LWV UMRR Headwaters Event – October 1-2, 2017

8/26/2017

 
All events take place in Itasca State Park:   Google map showing park location and Park map showing features
 
Come and join the Board of LWV Upper Mississippi River Region for this event!
 
October 1 – Lake Itasca boat tour with naturalist followed by group photo at the Headwaters
 
Coborn’s Lake Itasca Boat tour: $16/person for a 1.5 hour tour of Lake Itasca, the source of the Mississippi, with narration by a naturalist.  We are hoping to have a group of more than 18 persons so we can make a reservation - please contact Gretchen Sabel ([email protected]) if you are planning to come. Meet at the tour boat dock at 1:30pm; boat leaves at 2pm.
 
Group photo at the Headwaters: 
Gather at the marker at 4:30 pm.  All are welcome!  We will have someone with a camera on hand to take a group photo.  Walking across the rocks is an optional activity. 
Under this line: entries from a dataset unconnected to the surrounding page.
First-principles data

Hf₂CN [C2/m] by PBEsol → minimum first-shell distance around C 2.221 Å, longest C bond length in the first coordination shell 2.298 Å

Ta3NbO10 in No. 6
functional: DFT-r2SCAN
energy of mixing from Ta2O5 and Nb2O5 in the Pbam structure: 0.723 meV/atom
Crystal & Symmetry & Case & Method & Remark & Result & observed \\
\hline
ZnSnSb2 (zinc tin antimonide) & I-42d, No. 122 & - & DFT (r2SCAN) & - & volume 31.5 Å³/atom & - \\
Mn2SSe2 & - & sheet & r2SCAN+rVV10 & - & density of states within about 0.2 eV of the Fermi level 0.279 states/eV per atom; spin polarisation near the Fermi level 99.99 %; largest spin moment on one atom 4.013 μB & - \\
MoPtPd & Imm2, No. 44 & - & DFT (PBEsol) & - & energy of formation -0.29 eV/atom & - \\
VCoSi & P63/mmc, No. 194 & - & PET-OMat-S (machine-learned potential) & - & volume 11.8 Å³/atom & VCoSi (Pnma): volume 12.23 Å³/atom (293 K, diffraction) \\
Pt2Pd2Fe3Co3 & Pmm2, No. 25 & 1/1 superlattice & HSE12 & - & density of states within about 0.4 eV of the Fermi level 0.289 states/eV per atom; spin polarisation near the Fermi level -31.87 %; largest spin moment on one atom 3.539 μB & - \\
half-Heusler YbPdSb & - & - & MGGAC & 4f levels left out & calculated band gap 0.00 eV & - \\
Sc4Ir2CoNi & R-3m, No. 166 & 2/2 superlattice & MACE-MPA-0 (machine-learned potential) & - & energy of formation -0.75 eV/atom & - \\
Cs2NiRhS4 & P2/c, No. 13 & 2/2 superlattice & HISS & doubtful & calculated band gap 0.23 eV & - \\
Cd5Y & Cmmm, No. 65 & - & vdW-DF-cx & - & density of states within about 0.4 eV of the Fermi level 0.468 states/eV per atom & - \\
Hf2Rh3 & I4/mmm, No. 139 & - & DFT (r2SCAN) & - & energy of formation -0.87 eV/atom & - \\
HfZrRh2Pd2Ag2 & Pmmm & 1 + 1 superlattice & DFT (r2SCAN) & - & volume 16.1 Å³/atom & - \\
NiPtGe4 & P2/m, No. 10 & 1/1 superlattice & r2SCAN+rVV10 & - & energy of formation -0.20 eV/atom & - \\
YLu & P-6m2 & 3 + 3 superlattice & DFT (r2SCAN) & - & volume 31.3 Å³/atom & - \\
InSb (indium antimonide) & P4/nmm, No. 129 & - & PET-OMAD-S (machine-learned potential) & - & volume 27.6 Å³/atom & InSb (F-43m): volume 34.12 Å³/atom (diffraction) \\
ordered Nb2Se1.5S1.5 & Pm, No. 6 & 1/1 superlattice & HSEsol+SOC & - & calculated band gap 0.00 eV & - \\
CoAgCu4 & Amm2, No. 38 & 1/1 superlattice & DFT (PBEsol) & - & net moment 0.25 μB/atom & - \\
Nb2V2PdIn & Cmmm & 1 + 1 superlattice & SCAN & - & density of states within about 0.4 eV of the Fermi level 0.788 states/eV per atom & - \\
PtGeO & Pca21, No. 29 & - & DFT (r2SCAN) & - & mean electron mass 0.28 m_e & - \\
Sn3SSeTe & Imm2 & - & DFT (PBEsol) & - & energy of formation -0.37 eV/atom & - \\
Sr4BiSbBr2 & P21/m, No. 11 & 2/2 superlattice & DFT (PBEsol) & - & energy of formation -1.46 eV/atom & - \\
MgCdScN & P2/c, No. 13 & 2/2 superlattice & DFT (PBEsol) & - & energy of formation -0.01 eV/atom & - \\
CaAu2Sn2 & C2/m & - & DFT (PBEsol) & - & volume 24.0 Å³/atom & - \\
Pt3Cu2 & R-3m, No. 166 & - & rMS-RPBEl & doubtful: it includes the strain energy of another functional's geometry & energy of formation -0.06 eV/atom & - \\
ordered Ta0.5Nb0.5S2 & R3m, No. 160 & 2/2 superlattice & HSE06+D3(BJ) & - & energy of formation -1.27 eV/atom & - \\
PdRu & P-3m1, No. 164 & 2/2 superlattice & hybrid DFT (HSE06) & - & volume 14.0 Å³/atom & - \\
U2BiSbTe2 & P-4m2, No. 115 & 1/1 superlattice & hybrid DFT (HSE06) & - & net moment 0.96 μB/atom & - \\
AgPtB & P-6m2, No. 187 & 2/2 superlattice & DFT (PBEsol) & - & energy of formation 0.23 eV/atom & - \\
TaWRh4Ni2 & Amm2, No. 38 & 1/1 superlattice & PET-OMat-S (machine-learned potential) & - & energy of formation -0.37 eV/atom & - \\
Hf2Pd2Ni2ZnGa & P-4m2, No. 115 & 1/1 superlattice & DFT (r2SCAN) & - & density 11.46 g/cm³; mean distance to the nearest neighbour 2.682 Å; mean distance from Ga to its 8 nearest neighbours 2.682 Å; mean distance from Zn to its 8 nearest neighbours 2.688 Å & - \\
Ti2Co3Ir3 & R-3m, No. 166 & 1/1 superlattice & SevenNet-l3i5 (machine-learned potential) & - & energy of formation -0.49 eV/atom & - \\
ordered Sr0.5Ca0.5NbO3 & P4/mmm, No. 123 & 1/1 superlattice & MACE-MPA-0 (machine-learned potential) & - & volume 13.4 Å³/atom & - \\
ordered Hf0.5Zr0.5O2 & Pm, No. 6 & 3/3 superlattice & hybrid DFT (HSE06) & - & mean electron mass 1.14 m_e & - \\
Within HSE06, Pb substituting for Y (site 1 of 2) in cubic Y2O3 in Ia-3 (1 in 16) is found to have a calculated largest gap near E$_{F}$ of 2.913 eV, a calculated electronic gap between occupied and empty levels of 0.989 eV, a M$_{tot}$ per cell of 1 μ_B and a largest local magnetic moment (spin contribution) of 0.222 μ_B. As measured, undoped Y2O3 (Ia-3) has a band gap of 5.6 eV (approximate value).
Within rVV10, a 2D slab of SnZnSSe in P3m1, no. 156 (3 layers) (remark: doubtful) is found to have a VBM depth below vacuum of 5.14 eV.
Sb on the P site (site 2 of 2) in ordered TaAs$_{0.4}$P$_{0.6}$ in P$\bar{6}$m2, no. 187 (1 in 9) was studied in HSE12s, where its density of electronic states g(E) within roughly 0.4 eV on either side of the Fermi level equals 0.127 states/eV per atom.
Within PBEsol, neutral antisite Se on the Ge sublattice (next to 4 S, 1 Se and 1 Te) in Ge$_{6}$S$_{3}$Se$_{2}$Te in Cm, no. 8 (36-atom cell) is found to have an average outward movement of the atoms coordinating the defect site of 0.206 angstrom and a max. displacement of host atoms of 0.536 angstrom.
Pb on the Sb site in Ni$_{3}$Sb in Pm$\bar{3}$n, no. 223 (1 in 8) was studied in r2SCAN, where its substitutional energy equals 1.39 eV.
Within HSE06, the (110) RuCuZn$_{2}$ surface in Fm$\bar{3}$m, no. 225 (6.2 Å film) (remark: doubtful: it includes the strain energy of another functional's geometry) is found to have an E$_{surf}$ of 1.63 J/m².
Ti$_{2}$GaC in R$\bar{3}$m, no. 166 was studied in r2SCAN, where its a equals 3.068 angstrom and its lattice parameter c equals 20.02 angstrom.
Fe$_{5}$Co$_{2}$Pt$_{2}$Ni in P4mm, no. 99 was studied in PBEsol, where its density of electronic states g(E) within roughly 0.2 eV on either side of the Fermi level equals 0.814 states/eV per atom, its spin polarisation near the Fermi level equals -56.02 %, its Hill shear modulus equals 97.38 GPa, its VRH Young's modulus equals 254.6 GPa, its C$_{11}$ equals 358.2 GPa and its C$_{12}$ equals 111.7 GPa.
Au on the Nb site in A15 niobium-germanium in Pm$\bar{3}$n, no. 223 (1 in 24) was studied in r2SCAN, where its a equals 5.145 angstrom, its average bond length at the dopant site (14 nearest neighbors) equals 3.030 angstrom and its relative change in mean atomic volume equals -0.130 %.
The (110) surface of CdHgS2 in I-42d (8.3 Å film) was studied in PBEsol, where its calculated bandgap energy equals 1.15 eV.
the (010) TiMo$_{8}$ surface in C2/m, no. 12 (6.6 Å film) was studied in HSE06, where its calculated bandgap energy equals 0.00 eV.
The neutral vacancy (site 2 of 2) in ruthenium in R$\bar{3}$m, no. 166 (36-atom cell) was studied in r2SCAN, where its density of electronic states g(E) within roughly 0.4 eV on either side of the Fermi level equals 0.897 states/eV per atom.
Vanadium on the Mo site (site 2 of 2) in NaMoO$_{2}$ in P$\bar{1}$, no. 2 (1 in 8) was studied in optPBE-vdW, where its density of electronic states g(E) within roughly 0.4 eV on either side of the Fermi level equals 0.205 states/eV per atom.
Within optB86b-vdW, a 2D slab of Mg$_{2}$SeI$_{2}$ in P$\bar{3}$m1, no. 164 (3 layers) is found to have a cleavage energy of 0.27 J/m².
Within SevenNet-l3i5+D3(BJ) (machine-learned potential), lanthanum tantalate in I4$_{1}$/a, no. 88 is found to have an atomic volume of 14.1 Å^3/atom. When LaTaO4 (Cmc21) is measured, the volume is 13.61 Å³/atom (diffraction).
F on the O site in ilmenite cadmium metastannate in R$\bar{3}$, no. 148 (1 in 24) was studied in SevenNet-l3i5 (machine-learned potential), where its substitutional energy equals -0.78 eV.
Within HISS, YAgS$_{2}$ in C2, no. 5 is found to have a calculated bandgap energy of 2.65 eV.
Within mTASK, the (010) Rb$_{2}$HOCl surface in P2$_{1}$/m, no. 11 (8.8 Å film) is found to have a VBM depth below vacuum of 4.83 eV.
Within PET-MAD-S 1.6 (machine-learned potential), LaAg$_{4}$Sn in F$\bar{4}$3m, no. 216 is found to have a heat of formation of -0.27 eV/atom.
A (010)-oriented slab of Y$_{2}$ScRh$_{3}$ (about 14 Å thick ({110} on the underlying cubic axes), with Pt for the outermost Rh) was studied in HISS+SOC, where its calculated bandgap energy equals 0.00 eV.
V$_{3}$Ru$_{5}$ in Pbam, no. 55 was studied in r²SCAN+rVV10, where its density of electronic states g(E) within roughly 0.4 eV on either side of the Fermi level equals 0.519 states/eV per atom.
Within MACE-MPA-0 (machine-learned potential), the (010) surface of BeZnSe2 in Pmc21 (6.6 Å film) is found to have an E$_{surf}$ of 0.33 J/m².
Y$_{2}$ZnSn in P2$_{1}$/m, no. 11 was studied in LDA (remark: doubtful: it includes the strain energy of another functional's geometry), where its heat of formation equals -0.59 eV/atom.
DyCuOSe in P4/nmm, no. 129 was studied in HSE06 (remark: not the ground state), where its largest local magnetic moment (spin contribution) equals 4.932 μ_B.
Within r2SCAN, NbAu2 in I4/mmm is found to have an atomic volume of 17.4 Å^3/atom. When NbAu2 (P6/mmm) is measured, the volume is 16.89 Å³/atom (diffraction).
Within r2SCAN, a neutral Ba vacancy in Ba$_{2}$YbBiO$_{6}$ in R$\bar{3}$, no. 148 (30-atom cell) is found to have an average outward movement of the atoms coordinating the defect site of 0.073 angstrom and a max. displacement of host atoms of 0.181 angstrom.
The (110) surface of MnCo3Ga4 in P4/mmm (3.9 Å film) was studied in HSEsol, where its total magnetic moment per atom equals 1.13 Bohr magnetons per atom.
Within r2SCAN, C substituting for Si in hexagonal WSi2 in P6222 (1 in 18) is found to have a substitutional energy of 3.73 eV.
the (10$\bar{1}$0) Sc$_{3}$Ir$_{2}$Co surface in P$\bar{3}$m1, no. 164 (3.9 Å film) was studied in r2SCAN, where its density of electronic states g(E) within roughly 0.2 eV on either side of the Fermi level equals 0.745 states/eV per atom, its spin polarisation near the Fermi level equals -14.69 % and its largest local magnetic moment (spin contribution) equals 1.745 μ_B.
Ag on the Pd site (site 2 of 4) in Co$_{3}$Pd$_{2}$ in P3m1, no. 156 (8.33% Ag) was studied in r2SCAN, where its a equals 2.643 angstrom, its lattice parameter c equals 21.03 angstrom, its average bond length at the dopant site (12 nearest neighbors) equals 2.708 angstrom and its relative change in mean atomic volume equals 0.466 %.
The (110) surface of Ga-III in I4/mmm (9.9 Å film) was studied in PBEsol+D3, where its density of electronic states g(E) within roughly 0.2 eV on either side of the Fermi level equals 0.436 states/eV per atom.
As on the O site (site 1 of 4) in Sr$_{3}$Sn$_{2}$O$_{7}$ in Cmcm, no. 63 (1 in 28) was studied in PBEsol, where its substitutional energy equals 6.92 eV.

October 2 – LWV UMRR Board meeting in the Joseph Brower visitor center and talk on nitrates in drinking water and their connection to land use
 
Board Meeting:  Gather in the Joseph Brower visitor center (near the east park entrance) at 9:00, meeting will take place from 9:15 to 11:30.  (Info on the visitor center here,  see #28/33.)  Coffee, tea and refreshments  will be provided for both events.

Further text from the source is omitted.